Thursday, 26 January 2017: 3:30 PM
Conference Center: Tahoma 4 (Washington State Convention Center )
During the boreal summer, African Easterly Waves (AEWs) are the primary synoptic-scale feature that influences North African weather, and the ability to accurately predict these features in operational numerical prediction systems is a necessity for the production of skillful forecasts. However, a comprehensive assessment of AEW predictability remains absent from the literature, which limits our understanding of what environmental conditions result in more or less predictable AEW forecasts. Recent work has begun to address this issue by surveying the predictability (i.e., the error/spread relationship) of AEW position and intensity forecast during July-August-September 2007—2009, in the ECMWF ensemble prediction system. Over all cases, the AEW position and intensity standard deviation exhibits a statistically significant relationship with the large-scale water vapor and divergence, with moister and higher divergence environments exhibiting greater standard deviation. Previous studies have shown that intraseasonal oscillations (ISOs), such as convectively coupled Kelvin waves (CCKWs), explain much of the variability in these two quantities over Africa.

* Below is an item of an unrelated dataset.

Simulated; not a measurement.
{"formula": "SrNiCuSi", "space_group": "P-6m2", "property": "optical response and colour of a metal", "method": {"name": "r²SCAN", "program": "dft", "known_error": "In our tests on 21 metals, its reflectance near 633 nm missed the measured one by 4 percentage points in the median, but by 19 to 28 in copper, TiN and AuAl₂, and in an earlier test by 38 in VN."}, "notes": ["The spectrum is that of independent particles, without local fields or spin–orbit coupling. The free electrons' damping isn't calculated, but taken as 0.1 eV. The transitions between bands are smeared by 0.1 eV, and their lifetimes, which would smooth peaks and dips, are left out.", "A reflectance is a flat surface's at normal incidence, and the colour is that of its mirror reflection in daylight. They and ε are means over polarisations. The film is free-standing and has that mean ε, and the sunlight is AM1.5G. The sphere is far smaller than the wavelength, and a value for a range is a mean over photon energy. The dip is the lowest clear local minimum from 390 to 750 nm, and its place is only rough.", "r²SCAN puts the filled d bands of Cu too high, so any transitions from them begin too low, in a true metal by some tenths of an eV.", "The lowest plasmon is taken as the first energy at which ε₁ rises through zero with an ε₂ under 2, or under 5 if that zero is sharp. The strongest peak of energy loss can lie far higher. Over 8 eV ε₁ often grazes zero, so the plasmon can be many eV wide, and another zero could have counted. Its energy hasn't been tested against measurement."], "structure": {"cell": {"a": 4.061, "c": 10.578}, "sites": [["Sr", "1a", 0, 0, 0], ["Sr", "1d", "1/3", "2/3", 0.5], ["Ni", "2g", 0, 0, 0.2786], ["Cu", "2h", "1/3", "2/3", 0.213], ["Si", "2i", "2/3", "1/3", 0.2589]], "relaxed_in": "r²SCAN", "starting_structure": "a calculated one from the Open Quantum Materials Database"}, "values": {"unscreened_plasma_energy_of_free_electrons_eV": 5.04, "least_unscreened_plasma_energy_over_polarisations_eV": 1.65, "polarisation_of_plasmon_and_onset": "across c", "lowest_plasmon_eV": 12.29, "interband_onset_eV": null, "reflectance_percent": {"450 nm": 49, "550 nm": 46, "633 nm": 54, "650 nm": 55}, "permittivity_at_633_nm": {"ε1": -3.7, "ε2": 8.7}, "dip_in_reflectance": {"wavelength_nm": 530, "reflectance_percent": 45}, "interband_ε2": {"0.5 eV": 37, "0.75 eV": 26, "1 eV": 14, "1.25 eV": 10, "1.5 eV": 12, "2 eV": 8.1, "3 eV": 5.2, "5 eV": 4.3}, "plasmonic_quality_−ε1/ε2_at_633_nm": 0.43, "colour_CIELAB": {"L*": 75, "a*": 5, "b*": 0, "C*": 5}, "sunlight_absorbed_by_an_opaque_piece_percent": 41, "daylight_through_a_10_nm_film_percent": 46, "width_of_hyperbolic_range_eV": 0.47, "absorption_of_a_small_sphere_in_water_um2_per_um3": {"400 to 700 nm": 33, "700 to 1350 nm": 5.4}, "mean_interband_ε2_from_800_to_2500_nm": 18}, "ground_state": {"method": "r²SCAN", "program": "dft", "energy_above_hull_meV_per_atom": 7, "magnetic_order": "none"}, "notes_on_the_results": {"notes": ["The free electrons' plasma energy is 5.04 eV (6.1 across c and 1.6 along c). The plasmon is given for light polarised across c, where the crystal conducts best. That polarisation's ε₁ first rises through zero at 3.32 eV, but with an ε₂ of 3.9 that is too damped to count as a plasmon. With such a loss a zero counts only if its width is under a fifth of its energy, and this one's width is 0.95 eV. The lowest zero that is sharp, or has little loss, is the plasmon at 12.29 eV.", "Up to 8 eV, the mean ε₂ of the transitions between bands has local peaks of 7.4 at 4.4 eV and 6.0 at 6.2 eV. For light polarised across c, the ε₂ of the transitions between bands is already over 1 at 0.3 eV, the lowest energy that is looked at, so no onset is given. A clear window, in which it stays under 1 just above the plasmon, is looked for only where the plasmon lies under 5 eV.", "At 633 nm, by axis, ε is −6.9 + 8.2i across c and 2.6 + 9.7i along c. Depending on the polarisation, it reflects 62% across c and 37% along c, a contrast of 24 points by the unrounded values.", "Between 0.5 and 5 eV, a small sphere of it in water absorbs with its most prominent peak at 4.92 eV, where its cross-section for each volume is 86 μm² per μm³ and ε is −1.7 + 4.3i for the polarisation that absorbs most. The sphere's plasmon needs ε₁ near −3.5 and a small ε₂.", "From 0.86 eV to 1.33 eV the crystal is hyperbolic: ε₁ is negative for one polarisation and positive for another, and in both larger in size than ε₂. The loss matters least at 1.16 eV, where ε is −32 + 14i across c and 15 + 8.9i along c. Its lower end is set by the positive ε₁, and just beyond it ε is 8.8 + 8.9i along c. Its upper end is set by the positive ε₁, and just beyond it ε is 17 + 18i along c."]}, "run_times": {"this_property": ["r²SCAN single point with independent-particle optics (8 atoms, 484 k-points, 117 bands, k·p interpolation between the k-points): 1.8 min on 4 vCPUs (Intel Xeon)."]}}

Therefore, this study focuses on the role ISOs have on the predictability of AEW position and intensity forecasts by binning the ECMWF ensemble forecasts as a function of ISO phases. In particular, the study will test the hypothesis that convectively-favorable phases of ISOs will lead to less predictable forecasts by comparing the ensemble standard deviation for cases in the convectively-active phase with those from the convectively inactive phase.